27-Apr-2011 | News-Press Release

Porus Mistry ‘s Updates : Interest Rate Swaps (IRS) in India

Interest Rate Swaps are nascent in India. The market deepened only after RBI allowed corporate

and mutual funds to participate in the market sometime in late 1999. Unfortunately the market has

not seen too much development and activity has been restricted between a handful of foreign and

private sector banks and a few large corporate. The shallowness of the market is also evident in the

wide prices that prevail in the market.


The major roadblock in development of the market has been inadequate benchmark floating rates.

Almost all the IRS deals that have been done till date have been benchmarked on overnight MIBOR

(Mumbai Overnight Borrowing Rate), released either by the NSE or Reuters, with the former being

more popular. This has effectively truncated the IRS market in India to that of an OIS (Overnight

Indexed Swap). Of late some swap deals have been reported in which longer term benchmarks have

been used like 90 day Reuters CP Rate (GE Capital) and 5 Year GOI Rate (IL & FS), but these deals

continue to remain sporadic in nature.


Porus Mistry ‘s Update : Regulations and Documentations for Interest Rate Swaps (IRS)

Regulations for transacting IRS are governed by the Reserve Bank of India.

Foremost, a company needs to have sanctioned lines from Institutions / Banks for transacting IRS.

(Given that IRS are low risk products due to netting conventions, Banks readily sanction such lines)

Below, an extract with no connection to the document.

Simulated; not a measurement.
{"formula": "Ba2SrS3", "space_group": "P-3m1", "property": "Seebeck coefficient against doping and temperature", "of": {"carriers": "holes"}, "method": {"name": "Boltzmann equation at a constant relaxation time, on HSE06's bands with spin–orbit coupling, as our own script fitted them to its levels and r²SCAN's", "program": "The DFT code and BoltzTraP2 26.3.1", "known_error": "In our only tests with gaps over 1 eV in r²SCAN, on three oxides and TiCoSb, whose gaps reach 2.2 eV, it fell short of all 14 measured coefficients, typically by a third."}, "notes": ["BoltzTraP2 interpolated the bands from 248 k-points that symmetry leaves distinct, and misses further points near the edges by about 4 meV.", "Each mass is that of one parabolic band with as many holes and the same conductivity or Seebeck coefficient.", "The values without an axis are for grains of all orientations side by side.", "While one sign of carrier conducts, the coefficient depends on how the relaxation time changes with energy, and not on its length. The second set of values has scattering in proportion to the density of states, which in doped crystals missed measurements by more, nearly always falling short, and sometimes had the wrong sign.", "Doping only moves the Fermi level in the static crystal's bands, which is crude at 10²¹ per cm³. Phonon drag and polarons are left out, and whether the crystal can be so doped or so heated isn't calculated.", "The remaining notes are on the crystal's structure and ground state.", "The gap in r²SCAN+rVV10 is typically 20 to 30% too narrow, by our tests."], "values": {"net_doping_per_cm3": [1e+18, 1e+19, 1e+20, 1e+21], "seebeck_coefficient_microvolt_per_K": {"300 K": [556, 360, 183, 85], "600 K": [692, 495, 304, 152], "900 K": [768, 570, 374, 196]}, "seebeck_coefficient_with_scattering_by_density_of_states_microvolt_per_K": {"300 K": [467, 274, 110, 17], "600 K": [584, 387, 198, 55], "900 K": [658, 460, 266, 97]}, "seebeck_coefficient_by_axis_microvolt_per_K": {"a": {"300 K": [557, 361, 183, 89], "600 K": [694, 497, 307, 154], "900 K": [770, 572, 376, 197]}, "c": {"300 K": [555, 359, 182, 78], "600 K": [687, 490, 299, 149], "900 K": [764, 566, 371, 194]}}, "conductivity_over_relaxation_time_1e18_per_ohm_m_s": {"300 K": [0.029, 0.29, 2.8, 23], "600 K": [0.025, 0.25, 2.4, 21], "900 K": [0.02, 0.2, 2.0, 18]}, "conductivity_over_relaxation_time_by_axis_1e18_per_ohm_m_s": {"a": {"300 K": [0.029, 0.29, 2.8, 24], "600 K": [0.025, 0.25, 2.4, 22], "900 K": [0.021, 0.21, 2.0, 18]}, "c": {"300 K": [0.03, 0.29, 2.8, 22], "600 K": [0.024, 0.24, 2.4, 20], "900 K": [0.02, 0.2, 1.9, 17]}}, "fermi_level_below_the_valence_band_top_eV": {"300 K": [-0.09, -0.03, 0.04, 0.17], "600 K": [-0.26, -0.14, -0.02, 0.14], "900 K": [-0.47, -0.29, -0.11, 0.09]}, "conductivity_mass_in_electron_masses": {"300 K": [0.96, 0.97, 1.0, 1.2], "600 K": [1.1, 1.1, 1.2, 1.3], "900 K": [1.4, 1.4, 1.4, 1.6]}, "seebeck_mass_in_electron_masses": {"300 K": [1.6, 1.6, 1.8, 3.0], "600 K": [2.3, 2.3, 2.4, 3.1], "900 K": [2.8, 2.8, 2.8, 3.1]}, "highest_power_factor_over_relaxation_time_1e10_W_per_m_K2_s": {"300 K": 17, "600 K": 49, "900 K": 69}, "doping_at_that_power_factor_per_cm3": {"300 K": 1e+21, "600 K": 1e+21, "900 K": 1e+21}, "seebeck_coefficient_at_that_power_factor_microvolt_per_K": {"300 K": 85, "600 K": 152, "900 K": 196}, "with_a_coefficient_of_at_least_100_microvolt_per_K": {"highest_power_factor_over_relaxation_time_1e10_W_per_m_K2_s": {"300 K": 14}, "doping_at_that_power_factor_per_cm3": {"300 K": 6e+20}, "seebeck_coefficient_at_that_power_factor_microvolt_per_K": {"300 K": 101}}, "gap_of_these_bands_eV": 3.11}, "structure": {"cell": {"a": 4.427, "c": 10.878}, "sites": [["Ba", "2d", "1/3", "2/3", 0.3271], ["Sr", "1a", 0, 0, 0], ["S", "1b", 0, 0, 0.5], ["S", "2d", "1/3", "2/3", 0.8457]], "relaxed_in": "r²SCAN+rVV10", "starting_structure": "a calculated one from the Open Quantum Materials Database"}, "ground_state": {"method": "r²SCAN+rVV10", "program": "dft", "energy_above_hull_meV_per_atom": 12, "magnetic_order": "none"}, "notes_on_the_results": {"notes": ["The bands are r²SCAN's, corrected by a fit to HSE06's own levels at 55 k-points. Near the edges the fit misses a point that is left out of it by about 1 meV, on average.", "The bands have a gap of 3.11 eV, against a gap of 2.56 eV in r²SCAN with spin–orbit coupling.", "Within 0.3 eV of their top, the valence bands have maxima at Γ (one valley), at Γ (one valley, 0.02 eV lower) and at Γ (one valley, 0.16 eV lower).", "The highest power factor is sought among the dopings of 10¹⁷ to 10²¹ per cm³ that give the coefficient the carriers' own sign, and leave the Fermi level within 0.5 eV of the gap. At 300, 600 and 900 K it is still rising at one of those limits. At 300 K its coefficient is under 100 μV/K in size, so the carriers' own conduction of heat would leave a poor thermoelectric."]}, "run_times": {"this_property": ["r²SCAN single point, 2 runs (6 atoms): 6 s (75 k-points) and 10 s (243 k-points) on 4 vCPUs (AMD EPYC).", "r²SCAN single point with band energies, 2 runs (6 atoms, 75 k-points): 6 s (bands at 11 k-points) and 12 s (bands at 58 k-points) on 4 vCPUs (AMD EPYC).", "r²SCAN+SOC single point with band energies, 3 runs (6 atoms, 75 k-points): from 6 s (bands at 31 k-points) to 16 s (bands at 132 k-points) on 16 vCPUs (AMD EPYC), summing to 37 s.", "r²SCAN+SOC single point with band energies, 3 runs (6 atoms, 75 k-points): from 9 s (bands at 8 k-points) to 14 s (bands at 13 k-points) on 4 vCPUs (AMD EPYC), summing to 34 s.", "Gaussian-process model of a hybrid's correction to the bands, 3 runs: 2 s each on 4 vCPUs (Intel Xeon), summing to 6 s.", "HSE06+SOC single point with band energies, 2 runs (6 atoms, 36 k-points, light settings): 63 s (bands at 20 k-points) and 70 s (bands at 28 k-points) on 16 vCPUs (AMD EPYC).", "BoltzTraP2, band interpolation and Boltzmann transport (6 atoms, 10 bands, 248 irreducible k-points): 5 s on 4 vCPUs (Intel Xeon).", "BoltzTraP2, band interpolation and search for valleys (6 atoms, 10 bands, 248 irreducible k-points): 2 s on 4 vCPUs (Intel Xeon).", "Together these used 51 vCPU-minutes."]}}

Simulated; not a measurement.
{"formula": "Tl2AgVBr6", "space_group": "P-1", "property": "effective masses", "method": {"name": "r²SCAN+U+rVV10 without spin–orbit coupling or phonons, as the bare bands' conductivity masses, averaged over each edge's carriers at 300 K", "program": "The DFT code and BoltzTraP2 26.3.1"}, "notes": ["A carrier's mass is the harmonic mean over directions.", "The distance to the next band is the least at one k-point, among the states within 0.1 eV of the edge.", "Spin–orbit coupling on its heavy atoms can change the masses markedly.", "The moments are held in their order, which a real crystal may have lost at 300 K. Another order, even of nearly the same energy, can halve or double a heavy mass.", "Values are capped at 50 mₑ. A heavier mass is only rough, and the interpolation's noise can make it far too light.", "These masses can depend strongly on the U, and with the same U two codes differed by a quarter in one of our tests. Real carriers in such a crystal may hop as small polarons, which are left out.", "The remaining notes are on the crystal's structure and ground state.", "In our tests on five chlorides and bromides, the gap in r²SCAN with a U was up to 1.5 eV too narrow.", "r²SCAN+U+rVV10 can choose the wrong magnetic order, or give one to a crystal that really has none."], "caution": "Some of these results are doubtful; see the notes after them.", "structure": {"cell": {"a": 7.305, "b": 7.27, "c": 7.407, "alpha": 117.47, "beta": 119.58, "gamma": 90.49}, "sites": [["Tl", "2i", 0.2597, 0.7437, 0.4994], ["Ag", "1a", 0, 0, 0], ["V", "1e", 0.5, 0.5, 0], ["Br", "2i", 0.1964, 0.6733, 0.9854], ["Br", "2i", 0.2887, 0.2872, 0.5291], ["Br", "2i", 0.3006, 0.1849, 0.965]], "relaxed_in": "r²SCAN+U+rVV10 (U = 1 eV on V)", "starting_structure": "a calculated one from the Alexandria database"}, "values": {"electron_mass_mₑ": 18, "electron_masses_by_direction_mₑ": {"at 19° from the normal to the bc plane": 9.1, "at 5° from [011]": 23, "at 18° from [1−11]": "over 50"}, "electron_density_of_states_mass_mₑ": 8.5, "effective_density_of_conduction_states_at_300_K_per_cm3": 6.2e+20, "distance_to_the_next_conduction_band_of_its_spin_eV": 0.79, "hole_mass_mₑ": 5.3, "hole_masses_by_direction_mₑ": {"at 18° from a": 3.3, "at 17° from the normal to the ac plane": 6.2, "at 23° from [101]": 9.5}, "hole_density_of_states_mass_mₑ": 8.1, "effective_density_of_valence_states_at_300_K_per_cm3": 5.8e+20, "distance_to_the_next_valence_band_of_its_spin_eV": 0.0}, "ground_state": {"method": "r²SCAN+U+rVV10", "program": "dft", "energy_above_hull_meV_per_atom": 17, "magnetic_order": "antiferromagnetic", "kind_of_order_is_decided_in_this_method": false}, "notes_on_the_results": {"notes": ["Electrons: 9.05 mₑ at 19° from the normal to the bc plane, 23.1 at 5° from [011] and 110 at 18° from [1−11], with a harmonic mean of 18.4. Their density-of-states mass, with all bands and valleys, is 8.52 mₑ. At the edge's own wavevector, the next band of its spin lies 1.22 eV higher. Among the states within 0.1 eV of the edge, that vertical distance falls to about 0.79 eV.", "The gap of these bands, 1.27 eV, is well under HSE06's, 2.27, but HSE06 can overstate the gaps of such compounds, so either may be the nearer.", "The magnetic cell is twice as large as the crystal's primitive cell. That folds the bands, so the next band can be the same one, brought from another wavevector.", "The remaining notes are on the crystal's structure and ground state.", "The magnetic order is undecided, since the lowest states are too close to rank with confidence. The spins lie 7.3 Å or more apart and hardly couple, so they would be paramagnetic at all but the lowest temperatures.", "The gap depends on the order: in r²SCAN+U+rVV10 and on the same k-points, another state, with a net moment of 2.0 μB per formula unit, has a gap that is 0.16 eV narrower."], "on_the_method": {"known_error": "We have no test on magnets or on bands as narrow as its electrons' and holes', whose masses depend strongly on the functional and the U, and whose real carriers often hop as small polarons."}}, "run_times": {"this_property": ["r²SCAN+U+rVV10 single point with band energies, 6 runs (20 atoms, 72 k-points, spin-polarised): from 77 s (bands at 56 k-points) to 6.0 min (bands at 320 k-points) on 16 vCPUs (Intel Xeon), summing to 16 min.", "BoltzTraP2, band interpolation and Boltzmann transport (20 atoms, 14 bands, 667 irreducible k-points): 26 s on 4 vCPUs (AMD EPYC).", "Together these used 4.3 vCPU-hours."]}}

As far as risk hedging goes, only balance sheet risk can be hedged and the company has to provide

a declaration to that effect while transacting the product. The most important documentation for

conducting the IRS (or any derivative for that matter), is signing the ISDA (International Swap and

Derivatives Dealers Association).


This is a compendium of all the features of the transaction as its risk. The document also clearly

defines various terms that form a part of the transaction and defines the financial liabilities of

the transacting parties. While the ISDA is a standard document for any Institution, the document

typically carries an Annexure that is more specific about the financial liabilities and risk which are

peculiar to the transacting parties.